Redemption on the cards for Martin

O'Neill is driven by chance to prove sceptics wrong

New Republic of Ireland manager Martin O'Neill speaking at his first press conference. Gibson Hotel, Dublin. Picture: Stephen McCarthy / SPORTSFILE

Paul Hyland

IF Giovanni Trapattoni's day out was about old grandeur, sophistication and a double espresso in the RDS Library five years ago, this was tea and scones with a whiskey chaser.

An Italian legend's urbane presence amongst the splendour of a Victorian age left everyone wide-eyed, impressed and with no notion of the tedium which was to follow.

Boredom is not a word readily associated with Roy Keane, the wild element in O'Neill's plan and a singular soul distilled from a lifetime of glorious achievement and his own need to succeed. They are well matched.

O'Neill is a modern man with a homely twist and it was just about perfect that he should be displayed for approval in the Gibson Hotel, a glass palace built during the boom.

The entire Point Village complex is a testimony to Harry Crosbie's dream of what might be if the tired and broken old landscape which was the Dublin Docklands was viewed through new eyes.

So it is with the Ireland squad. O'Neill and Keane must reinterpret Trapattoni's work and lift a nation of football fans out of the torpor which stopped the Aviva turnstiles spinning.

Stability

They both come to the job in need of redemption and that will be the theme for the next two years. O'Neill is clearly driven to rehabilitate his reputation and Keane too has a job to do to convince a very sceptical world that he can approach anything with the kind of evenness and stability which has so far been absent during moments of confrontation.

Keane always seemed to look for trouble when he was a player and found it on and off the pitch. But in between those moments of high drama and accusation, he did many, many things right.

He did so much right that Alex Ferguson's legend grew exponentially and Ireland qualified for the 2002 World Cup finals.

But not for some people. It was sad and maddening to hear the roll call of inanity which many of Saturday's radio talk shows leaned on to fill time, feeding Tweets from the misinformed into the debate with a reverence out of all proportion to their content.

One gem which filtered through the wall of noise suggested Keane would "spoil it for everyone like he did in Saipan".

It is sad to think that eleven years on, an event which was as well-documented as any has ever been in this country should still be so badly misunderstood. Without Keane's strength and effort in the first place, there would have been no reason to travel to Saipan.

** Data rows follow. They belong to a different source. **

Relaxed point defects in CrP (Pnma)

Each is one defect in a periodic cell, named by the atoms that it adds and removes. Nearby atoms may have rearranged, and its site needn't be the most stable one. Unless it was free, the lattice is the bulk crystal's, which may come from another functional.

One interstitial He atom (Cr32HeP32), relaxed in PBEsol with the lattice free:
65
Lattice="5.2884 6.0725 5.9008 5.2859 6.0725 -5.8985 -5.2859 6.0725 5.8985" pbc="T T T"
Cr 5.318 6.786 -4.757
P 4.336 5.299 -3.302
P 4.335 8.342 -3.315
Cr 2.617 5.376 -1.832
Cr 2.61 8.355 -1.817
Cr 5.252 8.35 -1.106
He 1.578 3.795 -0.641
P 3.617 6.841 -0.36
P 3.614 9.868 -0.37
P 1.69 8.37 0.394
P 6.975 8.352 0.393
P 1.69 11.366 0.394
P 6.975 11.384 0.393
P 1.667 2.161 0.46
P 1.667 5.43 0.46
Cr 5.346 6.828 1.13
Cr 0.032 6.878 1.142
Cr 0.051 9.868 1.135
Cr 5.337 9.868 1.122
Cr 5.346 12.907 1.13
Cr 0.055 3.795 1.155
Cr 2.684 3.795 1.826
Cr 7.989 9.868 1.841
Cr 7.989 12.89 1.849
Cr 2.707 6.871 1.864
Cr 2.705 9.868 1.853
Cr 2.707 12.865 1.864
P -0.951 5.322 2.584
P 4.325 5.313 2.577
P -0.95 8.364 2.596
P 4.344 8.35 2.585
P 4.344 11.385 2.585
P 4.325 14.423 2.577
P 0.972 3.795 3.346
P 0.976 6.835 3.347
P 6.22 9.868 3.273
P 0.976 12.901 3.347
P 6.255 12.93 3.334
P 0.98 9.868 3.351
Cr -2.676 5.308 4.081
Cr 2.602 5.303 4.078
Cr -2.669 8.287 4.066
Cr 2.615 8.352 4.089
Cr 2.615 11.384 4.089
Cr 2.602 14.433 4.078
Cr -0.034 5.313 4.793
Cr -0.021 8.337 4.8
Cr 5.229 8.27 4.788
Cr -0.021 11.399 4.8
Cr 5.229 11.466 4.788
Cr 5.246 14.427 4.794
P -1.668 6.822 5.539
P 3.601 6.809 5.536
P -1.598 9.868 5.521
P 3.648 9.868 5.532
P 3.601 12.927 5.536
P 3.613 15.94 5.533
P 1.702 8.35 6.299
P 1.702 11.386 6.299
Cr 0.07 9.868 7.041
Cr 2.708 9.868 7.749
Cr 2.703 12.918 7.747
P 0.974 9.868 9.245
P 0.969 12.879 9.233
Cr -0.04 11.381 10.693

Relaxed surfaces of ZnAl2S4 (P-3m1)

Miller indices refer to the conventional cell with roughly a = 3.7 Å, c = 23.6 Å. A slab's termination, or an adsorbate's site, needn't be the most stable one. Unless it was free, the lattice is the bulk crystal's, which may come from another functional.

A (0001) slab (4 Al, 8 S and 2 Zn atoms), relaxed in r2SCAN+rVV10:
14
Lattice="3.6567 0 0 -1.8283 3.1668 0 0 0 34.9552" pbc="T T F"
S 1.828 1.056 6.969
Al 0 2.111 7.935
S 0 2.111 10.104
Al 0 0 11.611
S 1.828 1.056 12.669
S 0 2.111 15.819
Zn 1.828 1.056 16.536
Zn 0 2.111 18.419
S 1.828 1.056 19.137
S 0 2.111 22.286
Al 0 0 23.344
S 1.828 1.056 24.852
Al 1.828 1.056 27.02
S 0 2.111 27.986
Relaxed structures: Rb2PbTe2

In Rb2PbTe2, every Te atom was replaced by S or Se. Each began in the structure of Rb2PbTe2, and the atoms and the lattice relaxed within its symmetry.

Rb2PbS2 (Ibam), unstable to distortion according to a learned potential, relaxed in PBEsol (VASP):
{"group": "Ibam", "cell": {"a": 7.785, "b": 12.984, "c": 6.959}, "sites": [["Pb", "4a", 0, 0, 0.25], ["Rb", "8j", 0.1415, 0.3544, 0.5], ["S", "8j", 0.2241, 0.1089, 0.5]]}

Rb2PbS2 (Ibam), unstable to distortion according to a learned potential, relaxed in r2SCAN (VASP):
{"group": "Ibam", "cell": {"a": 7.821, "b": 13.192, "c": 7.051}, "sites": [["Pb", "4a", 0, 0, 0.25], ["Rb", "8j", 0.1431, 0.3543, 0.5], ["S", "8j", 0.2224, 0.109, 0.5]]}

Rb2PbSe2 (Ibam), unstable to distortion according to a learned potential, relaxed in PBEsol (VASP):
{"group": "Ibam", "cell": {"a": 8.008, "b": 13.553, "c": 7.139}, "sites": [["Pb", "4a", 0, 0, 0.25], ["Rb", "8j", 0.1483, 0.356, 0.5], ["Se", "8j", 0.2252, 0.1107, 0.5]]}

Rb2PbSe2 (Ibam), unstable to distortion according to a learned potential, relaxed in r2SCAN (VASP):
{"group": "Ibam", "cell": {"a": 8.025, "b": 13.779, "c": 7.243}, "sites": [["Pb", "4a", 0, 0, 0.25], ["Rb", "8j", 0.1506, 0.3558, 0.5], ["Se", "8j", 0.2234, 0.1108, 0.5]]}

Rb2PbSe2 (Ibam), held on the lattice of Rb2PbTe2, relaxed in HSE06 (VASP):
{"group": "Ibam", "cell": {"a": 8.484, "b": 14.707, "c": 7.662}, "sites": [["Pb", "4a", 0, 0, 0.25], ["Rb", "8j", 0.1474, 0.3555, 0.5], ["Se", "8j", 0.2102, 0.1025, 0.5]]}

Rb2PbSe2 (Ibam), held on the lattice of Rb2PbTe2, relaxed in PBEsol (VASP):
{"group": "Ibam", "cell": {"a": 8.273, "b": 14.597, "c": 7.529}, "sites": [["Pb", "4a", 0, 0, 0.25], ["Rb", "8j", 0.1521, 0.3559, 0.5], ["Se", "8j", 0.2132, 0.1045, 0.5]]}

Rb2PbSe2 (Ibam), held on the lattice of Rb2PbTe2, relaxed in r2SCAN (VASP):
{"group": "Ibam", "cell": {"a": 8.26, "b": 14.911, "c": 7.667}, "sites": [["Pb", "4a", 0, 0, 0.25], ["Rb", "8j", 0.1547, 0.3553, 0.5], ["Se", "8j", 0.2107, 0.1048, 0.5]]}
Relaxed point defects in HfMnGe (Pnma)

Each is one defect in a periodic cell, named by the atoms that it adds and removes. Nearby atoms may have rearranged, and its site needn't be the most stable one. Unless it was free, the lattice is the bulk crystal's, which may come from another functional.

One interstitial O atom (Ge8Hf8Mn8O, net moment 0.2 μB), relaxed in r2SCAN with the lattice free:
25
Lattice="0 -7.6726 0 6.6738 19.1815 0.0343 0.039 -19.1815 7.9366" pbc="T T T"
Mn 0.893 -2.898 0.525
Mn 1.095 0.939 0.554
O 2.806 4.775 0.628
Ge 5.15 8.611 1.151
Ge 5.373 12.448 1.186
Hf 3.198 -1.001 1.448
Hf 3.198 2.879 1.448
Hf 6.545 6.718 2.709
Hf 6.545 10.504 2.709
Ge 1.844 -6.734 2.995
Ge 1.795 -2.898 3.185
Mn 4.35 -2.898 3.576
Mn 4.356 0.939 3.588
Mn 2.448 -8.614 4.529
Mn 2.448 -4.854 4.529
Ge 4.93 -4.8 5.096
Ge 4.93 -0.995 5.096
Hf 0.175 -18.243 5.403
Hf 0.232 -14.406 5.395
Hf 3.578 -6.734 6.631
Hf 3.561 -10.57 6.664
Ge 1.521 -16.374 6.876
Ge 1.521 -12.439 6.876
Mn 5.734 -8.641 7.547
Mn 5.734 -4.827 7.547

Relaxed structures: V2Pt6B

In V2Pt6B, every V atom was replaced by Sc or Zr. Each began in the structure of V2Pt6B, and the atoms and the lattice relaxed within its symmetry.

V2Pt6B (Fm-3m), spin-polarized, relaxed in OFR2 (VASP):
{"group": "Fm-3m", "cell": {"a": 8.02}, "sites": [["B", "4a", 0, 0, 0], ["Pt", "24e", 0, 0, 0.2586], ["V", "8c", 0.25, 0.25, 0.25]]}

Sc2Pt6B (Fm-3m), relaxed in PBEsol (VASP):
{"group": "Fm-3m", "cell": {"a": 8.135}, "sites": [["B", "4a", 0, 0, 0], ["Pt", "24e", 0, 0, 0.2578], ["Sc", "8c", 0.25, 0.25, 0.25]]}

Sc2Pt6B (Fm-3m), relaxed in OFR2 (VASP):
{"group": "Fm-3m", "cell": {"a": 8.155}, "sites": [["B", "4a", 0, 0, 0], ["Pt", "24e", 0, 0, 0.2579], ["Sc", "8c", 0.25, 0.25, 0.25]]}

Zr2Pt6B (Fm-3m), unstable to distortion according to a learned potential, relaxed in OFR2 (VASP):
{"group": "Fm-3m", "cell": {"a": 8.232}, "sites": [["B", "4a", 0, 0, 0], ["Pt", "24e", 0, 0, 0.2597], ["Zr", "8c", 0.25, 0.25, 0.25]]}

Zr2Pt6B (Fm-3m), held on the lattice of V2Pt6B, relaxed in r2SCAN (VASP):
{"group": "Fm-3m", "cell": {"a": 8.072}, "sites": [["B", "4a", 0, 0, 0], ["Pt", "24e", 0, 0, 0.2597], ["Zr", "8c", 0.25, 0.25, 0.25]]}

Zr2Pt6B (Fm-3m), held on the lattice of V2Pt6B, relaxed in PBEsol (VASP):
{"group": "Fm-3m", "cell": {"a": 7.995}, "sites": [["B", "4a", 0, 0, 0], ["Pt", "24e", 0, 0, 0.2605], ["Zr", "8c", 0.25, 0.25, 0.25]]}

Zr2Pt6B (Fm-3m), held on the lattice of V2Pt6B, relaxed in OFR2 (VASP):
{"group": "Fm-3m", "cell": {"a": 8.02}, "sites": [["B", "4a", 0, 0, 0], ["Pt", "24e", 0, 0, 0.2604], ["Zr", "8c", 0.25, 0.25, 0.25]]}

Mick McCarthy's extraordinary interview from a few days back was deeply revealing. He was a study in seething, stubborn resentment and personal devastation. It was an insight into his personality which showed how much Saipan was about a blunt force meeting an immovable object.

You had to sympathise. At every turn in his career, McCarthy has had to deal with Keane and this latest chapter is probably the most bitter.

McCarthy, too, is in search of redemption but he will likely never see it now. More galling than that, he may have to swallow hard again in two years' time if this experiment works and Keane takes on the task of managing Ireland himself – a job many feel he was born to do.

There have been handshakes and mutually kind words from both men in the years since Saipan but the rift is as big now as it ever was and will never be healed.

Boycott

But it is annoying to realise that there are still many people out there who continue to use the Saipan incident as a reason to boycott their national team. It's a badge of honour for them and filled with such enormous pomposity and foolishness.

These are people who declare with misty eyes that Ireland should be represented by a team taken from the League of Ireland and until that is the case, they will never darken the door of the Aviva Stadium again.

They must have very easy lives if they are able to drag such rage for Keane from their souls in the midst of a social environment which provides, on an hourly basis, more than enough new targets for angst and spleen venting.

Keane didn't cause austerity. Nor did he invite the IMF in, but you would swear he did listening to some of the outrage pouring forth.

The overriding feeling in the Gibson Hotel on Saturday was positive. O'Neill is charming, clever and carries a scalpel in his inside pocket.

He fielded every question with consummate ease and laughed off the suggestion that the hype surrounding Keane is a surprise to him and perhaps wasn't a part of the calculation he made when he decided that the Corkman was worth a punt.

It is a gamble, there is little doubt about that, but not as big as many feel. The sub-plot centred around Keane for the next two years is governed by the fact that this is his last chance.

If, for any reason, there is a blow-up which makes it past the confines of the team hotel and the dressing room, he is done as a manager.

Someone asked O'Neill whether he thought that Keane was making a brave choice to take on this role and it was the best question of the day.

O'Neill agreed and it may well be that this realisation played a big part in his decision to choose Keane as his assistant.

Keane is all in on this one. Depending on your viewpoint, it may be unfair or it may be perfectly reasonable that it should be this way but it is and he knows it.

If he gets this one wrong, who would employ him?